On Thu, 5 Sep 2019 at 09:25, Christoffer Dall <christoffer.dall@xxxxxxx> wrote:
>
> On Thu, Sep 05, 2019 at 09:16:54AM +0100, Peter Maydell wrote:
> > This is true, but the problem is that barfing out to userspace
> > makes it harder to debug the guest because it means that
> > the VM is immediately destroyed, whereas AIUI if we
> > inject some kind of exception then (assuming you're set up
> > to do kernel-debug via gdbstub) you can actually examine
> > the offending guest code with a debugger because at least
> > your VM is still around to inspect...
> >
>
> Is it really going to be easier to debug a guest that sees behavior
> which may not be architecturally correct?
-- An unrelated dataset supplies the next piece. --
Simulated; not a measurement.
{"formula": "La3Ni2Ru2P4", "space_group": "P-3m1", "property": "plasma frequency and Fermi velocity", "method": {"name": "r²SCAN", "program": "The DFT code and BoltzTraP2 26.3.1", "known_error": "In our tests on 28 metals, its plasma frequencies missed the measured ones by 13% in the median and were mostly too high, most of all in the magnets Fe and FeSn, at 1.7 and 2.6 times the measured."}, "notes": ["BoltzTraP2 interpolated the bands from 294 irreducible k-points. The sums over the Fermi surface are at 300 K, without spin–orbit coupling. The plasma frequency is Drude's, unscreened. All electrons are taken to have one mean free path λ, which isn't calculated. Correlations that make electrons heavier are left out."], "structure": {"cell": {"a": 3.957, "c": 15.297}, "sites": [["La", "1a", 0, 0, 0], ["La", "2c", 0, 0, 0.2739], ["Ni", "2d", "1/3", "2/3", 0.14], ["Ru", "2d", "1/3", "2/3", 0.5585], ["P", "2d", "1/3", "2/3", 0.4064], ["P", "2d", "1/3", "2/3", 0.864]], "relaxed_in": "r²SCAN", "starting_structure": "a calculated one from the Alexandria database"}, "values": {"plasma_frequency_eV": 3.45, "rms_fermi_velocity_1e5_m_per_s": 3.63, "resistivity_times_mean_free_path_1e-16_ohm_m2": 15.9, "lowest_plasma_frequency_eV": 1.12, "highest_plasma_frequency_eV": 4.15, "resistivity_times_mean_free_path_along_best_axis_1e-16_ohm_m2": 11.2, "resistivity_times_mean_free_path_along_worst_axis_1e-16_ohm_m2": 97.1}, "ground_state": {"method": "r²SCAN", "program": "dft", "energy_above_hull_meV_per_atom": 62, "magnetic_order": "none"}, "notes_on_the_results": {"notes": ["The plasma frequency is 4.15 eV in the ab plane and 1.12 along c, with a root mean square of 3.45. On their own k-mesh, these sums have 0.65 states per eV and atom at the Fermi level.", "The resistivity times λ is 11.2 × 10⁻¹⁶ Ω m² in the ab plane and 97.1 along c, with a harmonic mean of 15.9."]}, "run_times": {"this_property": ["r²SCAN single point with band energies (11 atoms, 300 k-points, bands at 48 k-points): 18 s on 4 vCPUs (AMD EPYC).", "r²SCAN single point with band energies, 4 runs (11 atoms, 300 k-points): from 11 s (bands at 147 k-points) to 28 s (bands at 320 k-points) on 16 vCPUs, summing to 76 s.", "BoltzTraP2, band interpolation and Boltzmann transport, 3 runs (11 atoms, 9 bands): from 3 s (48 irreducible k-points) to 4 s (147 irreducible k-points) on 4 vCPUs (AMD EPYC), summing to 10 s.", "Together these used 22 vCPU-minutes."]}}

For example, seeing a data
> abort on an access to an MMIO region because the guest used a strange
> instruction?

Yeah, a data abort is not ideal. You could UNDEF the insn, which
probably is more likely to result in getting control in the
debugger I suppose.

As for whether it's going to be easier to debug, for the
user who reported this in the first place it certainly was.
(Consider even a simple Linux guest not under a debugger --
if we UNDEF the insn the guest kernel will print a helpful
backtrace so you can tell where the problem is; at the moment
we just print a register dump from the host kernel, which is a
lot less informative.)

> I appreaciate that the current way we handle this is confusing and has
> led many people down a rabbit hole, so we should do better.
>
> Would a better approach not be to return to userspace saying, "we can't
> handle this in the kernel, you decide", without printing the dubious
> kernel error message.

Printing the message in the kernel is the best clue we give
the user at the moment that they've run into this problem;
I would be wary of removing it (even if we decide to also
do something else).

> Then user space could suspend the VM and print a
> lenghty explanation of all the possible problems there could be, or
> re-inject something back into the guest, or whatever, for a particular
> environment.

In theory I guess so. In practice that's not what userspace
currently in the wild does, and injecting an exception from
userspace is a bit awkward (I dunno if kvmtool does it,
QEMU only needs to in really obscure circumstances and
was buggy in how it tried to do it until very recently)...

thanks
-- PMM